Create an oracle periodic job:

BEGIN
DBMS_SCHEDULER.CREATE_JOB (
   job_name             => 'prodrunupdatejob',
   job_type             => 'PLSQL_BLOCK',
   job_action           => 'BEGIN BKUTILITIES.updateprodrunview(); END;',
   repeat_interval      => 'FREQ=MINUTELY; interval=20',
   start_date           => systimestamp,
   enabled              =>  TRUE
   );
END;
/

For monitoring:

select JOB_NAME, STATE, LAST_START_DATE, LAST_RUN_DURATION, NEXT_RUN_DATE, RUN_COUNT, FAILURE_COUNT from USER_SCHEDULER_JOBS;

Debugging the produpdatejob in case of failure:

You will see the problematic production, which you will need to fix.

Managing partitions

jobs and files tables are partitioned. jobs table RANGE-HASH partitioned by production and configurationid. files table RANGE partitioned by jobid.

jobs table partitions

The last partitions called prodlast and runlast.
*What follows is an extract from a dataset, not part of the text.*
According to ML-r2SCAN, MgTaVO6 (P42nm, No. 102) has an electron effective mass of 2.8 m0. According to ML-r2SCAN, KAg2I3 (Cmc21, No. 36) has an electron effective mass of 0.30 m0. At the ML-r²SCAN+rVV10 level, RbCs2InCl6 (R3, No. 146) shows an electron effective mass of 0.78 m0. According to ML-r²SCAN+U, trirutile cobalt(II) antimonate has an electron effective mass of 0.29 m0. According to ML-r²SCAN+U, BaTiF5 (P21/c, No. 14) has an electron effective mass of 29 m0. According to ML-r²SCAN+U+rVV10, Cs2VBr5F (Fmm2) has an electron effective mass of 5.7 m0. At the ML-r²SCAN+rVV10 level, C13H18P4O3 (P-1, No. 2) shows an electron effective mass of 5.9 m0. At the ML-r²SCAN+rVV10 level, C6H6B2O4F2 (P-1) shows an electron effective mass of 3.4 m0. At the ML-r²SCAN+rVV10 level, AuSiNS (Pccn, No. 56) shows an electron effective mass of 0.43 m0. According to ML-HSE06 + spin-orbit coupling, Bi4Te3S3 (Cm, No. 8) has an electron effective mass of 0.192 m0. At the ML-r2SCAN level, Li6NCl3 (Fm-3m, No. 225) shows an electron effective mass of 0.46 m0. At the ML-r²SCAN+rVV10 level, K2H4TeO6 (C2/m, No. 12) shows an electron effective mass of 0.59 m0. At the ML-r2SCAN level, Ca2NdP2O8 (P-1, No. 2) shows an electron effective mass of 3.6 m0. According to ML-r²SCAN+rVV10, C6H4N2O5 (P212121, No. 19) has an electron effective mass of 7.3 m0. According to ML-r²SCAN+rVV10, Sr2LiTl12InBr2Cl16 (Cm, No. 8) has an electron effective mass of 0.69 m0. At the ML-r2SCAN level, Zr2Ru3Sb2 (R3m, No. 160) shows an electron effective mass of 1.91 m0. According to ML-r2SCAN, Ba2VS3F2 (Pnma, No. 62) has an electron effective mass of 12.0 m0. According to ML-r²SCAN+rVV10, C8H16InO9P2 (C2/c) has an electron effective mass of 3.1 m0. At the ML-HSE06 with spin-orbit coupling where it matters level, ZnBeGeSnN4 (Pmc21, No. 26) shows an electron effective mass of 0.236 m0. According to ML-r²SCAN+U, Bi2InCrO6 (P21/c) has an electron effective mass of 0.74 m0. According to ML-r²SCAN+rVV10, Ba2As26H18IBrF6 (P-1) has an electron effective mass of 1.00 m0. According to ML-r2SCAN, KBaScMoO6 (P4/nmm, No. 129) has an electron effective mass of 0.79 m0. At the ML-r²SCAN+rVV10 level, C12H9ClN4TeS (P-1) shows an electron effective mass of 4.9 m0. At the ML-r²SCAN+rVV10 level, Ca3BiP (Pm-3m) shows an electron effective mass of 0.206 m0. According to ML-r2SCAN, HfThSiGeO8 (C2/c, No. 15) has an electron effective mass of 2.9 m0. According to ML-r²SCAN+rVV10, C14H10Br2HgSc4O2 (C2/c, No. 15) has an electron effective mass of 3.4 m0. According to ML-r²SCAN+rVV10, Si6Se2S9O (P42/nmc) has an electron effective mass of 0.79 m0. At the ML-r²SCAN+rVV10 level, Te6O11Cl2 (Cmcm) shows an electron effective mass of 1.37 m0. According to ML-r²SCAN+rVV10, Y(C2N3)(CN2) (Pnma, No. 62) has an electron effective mass of 1.21 m0. At the ML-HSE06 with spin-orbit coupling where it matters, over all directions level, Na3AsSeO3 (R3c) shows an electron effective mass of 0.45 m0. According to ML-r2SCAN, TlAlF4 (P4/mmm) has an electron effective mass of 0.59 m0. At the ML-HSE06 level, Zn3RuPt2O9 (P63/mmc, No. 194) shows an electron effective mass of 4.3 m0.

The maximum value of the prodlast partition is MAXVALUE. This may require to split, if we see performance degradation. This can happen if two many rows (jobs) belong to this partition. The recommended way to split the partition is to declare a down time, because when the partition split then the non partitioned indexes become invalid. The non partitioned indexes needs to be recreated, which will block writing to the DB. The procedure for splitting the prodlast partition:

select max(production) from jobs PARTITION(prodlast) where production!=99998;
ALTER TABLE jobs SPLIT PARTITION prodlast AT (xxxxx) INTO (PARTITION prodXXX, PARTITION prodlast);

One of the possibility is to split the prodlast using the last production, which can be retrieved using the following query above. xxxxx is the result of the query. prodXXX is the last partition+1. For example:

select max(production) from jobs PARTITION(prodlast) where production!=99998;

which result is 83013

ALTER TABLE jobs SPLIT PARTITION prodlast AT (83013) INTO (PARTITION prod4, PARTITION prodlast);

Rebuild the non partitioned indexes:

ALTER INDEX SYS_C00302478 REBUILD;
ALTER INDEX JOB_NAME_UNIQUE REBUILD;

files table partitions

This table is RANGE partitioned by jobid, which can reach the maximum value of the existing partition. It this happen, the following error will appear:

2018-07-30 01:12:00 UTC dirac-jobexec/UploadOutputData ERROR: Could not send Bookkeeping XML file to server:
Unable to create file /lhcb/MC/2015/SIM/00075280/0000/00075280_00009971_1.sim ! ERROR: Execution failed.: (
ORA-14400: inserted partition key does not map to any partition
ORA-06512: at "LHCB_DIRACBOOKKEEPING.BOOKKEEPINGORACLEDB", line 976
ORA-06512: at line 1

In order to fix the issue a new partition has to be created:

alter table files add PARTITION SECT_0620M  VALUES LESS THAN (620000000);

Database monitoring

Various queries are available in the BookkeepingSystem/DB/monitoring.sql file. They can be used for discovering problems such as database locks, broken oracle jobs, sessions, used indexes, etc.